RH-02: Humidity and Temperature - RS232 port

       Superseded by Humidiprobe above

Download Pico User Manuals (.pdf format): click here


PicoLog Data Logging Software for Windows

PicoLog data acquisition software is a powerful but flexible program for collecting, analysing and displaying data.

PicoLog can be used with the following product ranges:      7/12
    Data acquisition (DAQ) / data logging products
    Temperature and humidity converters and loggers.

PicoLog Screen

Some of the features of PicoLog are listed here.
To see for yourself just how good it is, download your free copy.

• Collect up to 1 million samples.
• Easy and intuitive to use.
• Free upgrades and technical support.
• Supports 32 bit and 64 bit# editions of Windows XP (SP2 and above), Vista and Windows 7.
    # 64 bit support is only available for USB products.
• Compatible with Pico Data Loggers (except EnviroMon).
• International language versions.
• Easy to set up and use with online help.
• Real-time data collection, analysis and display.
• Programmable alarm limits can be set for each channel.
• Data can be exported to spreadsheets and databases.
• Save multiple setups for different tests and experiments.
• Can be used with desktop or laptop PCs.
• Supports multiple loggers on the same PC.
• Uses your PC monitor to give large colour display, ideal for education and training.
• Waveforms can be saved, printed, faxed or emailed from your PC.

Multiple views

PicoLog displays data in a number of views, which can be activated as and when required. These views can be activated both during and after data collection.

Recorder View

Enables you to start/stop recording and specify recording files. It shows the current readings and alarm conditions for each channel. All settings such as scaling, channels and sampling are controlled from the recorder view.

XY graph view

Displays one parameter against another. Useful for plotting voltage against current, for example.

Spreadsheet View

Displays text data in a format that can be easily 'copied and pasted' into other applications. Data can also be saved to disk in standard ASCII text format.

Graph View

Graphs can be displayed both during and after data collection. Each channel can be displayed in its own graph or multiple channels can be displayed in the same graph. Axes can be set up manually, automatically or in chart recorder mode.

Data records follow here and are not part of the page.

{"compound": "Pd2W", "space_group": "Immm, no. 71", "system": "(001) in-plane biaxial strain of +2%", "method": "EAM (force field)", "lowest optical phonon frequency at Γ (imaginary shown as negative) [1/cm]": 72.85}
{"compound": "NSe2O", "space_group": "P-1, no. 2", "system": "under 0.5 GPa", "method": "r2SCAN+D3(BJ)", "lowest optical phonon frequency at Γ (imaginary shown as negative) [1/cm]": 40.27}
{"compound": "TaS2", "space_group": "R-3m, no. 166", "system": "(0001) in-plane biaxial strain of -0.8%", "method": "rVV10", "lowest optical phonon frequency at Γ (imaginary shown as negative) [1/cm]": 209.2}
{"compound": "ordered Mg0.4Zn0.6O", "space_group": "I-4m2, no. 119", "system": "(001) in-plane biaxial strain of -3%", "method": "GGA-PBEsol", "lowest optical phonon frequency at Γ (imaginary shown as negative) [1/cm]": 81.46, "mean κ_lat (T = 300 K) [W/m·K]": 27.41, "κph(300 K) perpendicular to the c axis [W/m·K]": 32.55, "Tr(κL)/3 at room temperature with zero isotopic mass variance [W/m·K]": 29.42}
{"compound": "ordered Ta1.5Nb0.5Mo", "space_group": "P4/mmm, no. 123", "method": "MACE-MPA-0 (machine-learned potential)", "lowest optical phonon frequency at Γ (imaginary shown as negative) [1/cm]": 65.10}
{"compound": "LaRbKAsSe4", "space_group": "P2/m, no. 10", "method": "GGA-PBEsol", "lowest optical phonon frequency at Γ (imaginary shown as negative) [1/cm]": -95.96, "ε∞ (isotropic average)": 7.961, "mean long-wavelength refractive index": 2.821}
{"compound": "GaRhSr", "space_group": "P4/nmm, no. 129", "method": "MACE-MPA-0 (machine-learned potential)", "lowest optical phonon frequency at Γ (imaginary shown as negative) [1/cm]": 85.26}
{"compound": "In2Al3N3P2", "space_group": "R3m", "method": "PET-OMAD-S (machine-learned potential)", "lowest optical phonon frequency at Γ (imaginary shown as negative) [1/cm]": 45.27}
{"compound": "PbNa2GeCl6", "space_group": "R3, no. 146", "method": "r²SCAN", "lowest optical phonon frequency at Γ (imaginary shown as negative) [1/cm]": 48.12}
{"compound": "C2Si3", "space_group": "Cm, no. 8", "method": "GGA-PBEsol", "lowest optical phonon frequency at Γ (imaginary shown as negative) [1/cm]": 90.50}
{"compound": "CaRh3SiGe", "space_group": "P-6m2", "method": "GGA-PBEsol", "lowest optical phonon frequency at Γ (imaginary shown as negative) [1/cm]": 82.09}
{"compound": "vacancy-ordered double perovskite ZrCs2Br6", "method": "r²SCAN", "lowest optical phonon frequency at Γ (imaginary shown as negative) [1/cm]": 29.35}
Calculated properties

| compound | case | method | shortest interfacial Ti-N bond, adsorbate Ti to substrate N [angstrom] |
|---|---|---|---|
| Ti(OMe)4 adsorbed on bare TiN(100) | molecularly adsorbed at 0.86 per nm² | rev-vdW-DF2 | 1.90 |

Simulation summary

BaCaHgBi2 (space group Cmc21) by DFT-PBEsol -> formation enthalpy -0.76 eV per atom
TaSn$_{2}$SSe$_{5}$ (space group P3m1), Sb$_\text{Sn}$ center (next to 6 Se), 1 in 8 by HSE06+D3(BJ) (remark: doubtful: it includes the strain energy of another functional's geometry) -> substitution energy 1.10 eV
Ca$_{3}$IrSn$_{3}$(110) surface (space group C2/m), 8.4 Å film by hybrid DFT (HSE06) -> work function φ 2.46 eV
AgMnSe2 (space group R3m) by PET-OMat-S (machine-learned potential) (remark: not the ground state) -> mean atomic volume 22.1 A^3/atom
SiSbSe$_{3}$ (space group R$\bar{3}$), 2D sheet, 2 layers by rVV10 -> computed E$_{g}$^dir 0.905 eV
Au$_{2}$Ag$_{8}$In(001) surface (space group C2/m), 12.5 Å film by AM05 (remark: doubtful: it includes the strain energy of another functional's geometry) -> surface energy σ 1.38 J/m2
CuAlSTe(010) surface (space group Cc), 15.9 Å film by r2SCAN+D3(BJ)+SOC -> electron affinity χ 3.83 eV
Fe$_{6}$BSi$_{2}$ (space group P$\bar{6}$2m) by DFT (r2SCAN) -> density of electronic states g(E) within roughly 0.4 eV on either side of the Fermi level 0.419 states/eV per atom, spin polarization ratio near the Fermi energy -55.67 %, maximum zone-centre phonon frequency ω$_{max}$ of the modelled cell 611.1 cm⁻¹, maximum spin magnetic moment on a single atom 2.496 μ_B, element-resolved orbital moment for the most magnetic element 0.043 μ_B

Simulation summary

When the Pt-Ag-Mg-Pb compound Pt$_{4}$Ag$_{4}$Mg$_{3}$Pb (Pmm2) is calculated with MACE-MPA-0 (machine-learned potential) (remark: doubtful: the cell and its end members may not have kept one structure), the PtAgPb–PtAgMg mixing energy (Imma endmembers as reference) is -1.263 meV/atom.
Cr2Cd2C (P-3m1); DFT-r2SCAN; frequency of the lowest Γ-point optical mode 57 cm-1; maximum zone-center phonon frequency without the nonanalytic correction 697 cm-1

Computed values

As measured, LaSe (Fm-3m) has a volume of 27.60 Å³/atom (diffraction). Within MACE-MPA-0 (a learned potential that was trained on PBE), at its own relaxed structure and not DFT's, rock-salt LaSe [Fm-3m] is found to have an atomic volume of 28.4 Å³/atom.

Multipliers allow you to magnify areas of interest. Graphs can be 'copied' into the clipboard and then 'pasted' into reports.

Notes View

Notes view allows you to attach notes to data.

Player View

Displays previously recorded data. It enables you to scroll quickly through stored files to compare results on successive runs. The player can be used to examine old data whilst new data is still being recorded.

Program modes

PicoLog for Windows works in two modes: player mode for displaying previously recorded data and recorder mode for recording new data. You can have more than one copy of PicoLog for Windows running at once, so you can use the player to analyse old data whilst recording new data.

PicoLog can collect data from multiple converters at the same time. This not only allows a mix of voltage input units to be used on the same PC, but also allows other PC–based instruments such as the TC-08 Thermocouple Data Logger and the PicoScope 2203 USB Oscilloscope to be used at the same time.

Exporting Data

Data can easily be transferred (either as graphs or raw data) to other Windows applications by using the clipboard (copy and paste). Graphs can also be saved to disk (as Windows Metafiles) and data from the spreadsheet can be saved in text format. Current readings can be transferred using Dynamic Data Exchange (DDE). PicoLog also supports IP networking so it is possible to transfer measurements from a remote site via an existing LAN, company network, or even over the Internet.

Useful Features

Parameter Scaling can be used to convert raw data into standard engineering units. A wide range of equation and table lookup scaling options are provided.

Additional parameters can be calculated, for example to calculate power output from a boiler you may need to multiply a flow reading from one channel with the temperature difference between two further channels.

Alarm Limits can be set for each channel to alert the user should a parameter go out of a specified range.

PicoLog data acquisition software supports IP networking. This enables remote data collection from Pico's full range of data acquisition products.

New versions of PicoScope (oscilloscope software) and PicoLog (data logging software) are available for free download.

Jump to Software & Manual Downloads above

Data acquisition over the net

PicoLog and EnviroMon now have support for Internet Protocol (IP) networking. More info: click here
This enables data to be transferred from a remote site via an existing LAN, company network or even over the Internet.

PicoScope Software

PicoScope is the standard in PC Oscilloscope software, but it is much more than just an oscilloscope.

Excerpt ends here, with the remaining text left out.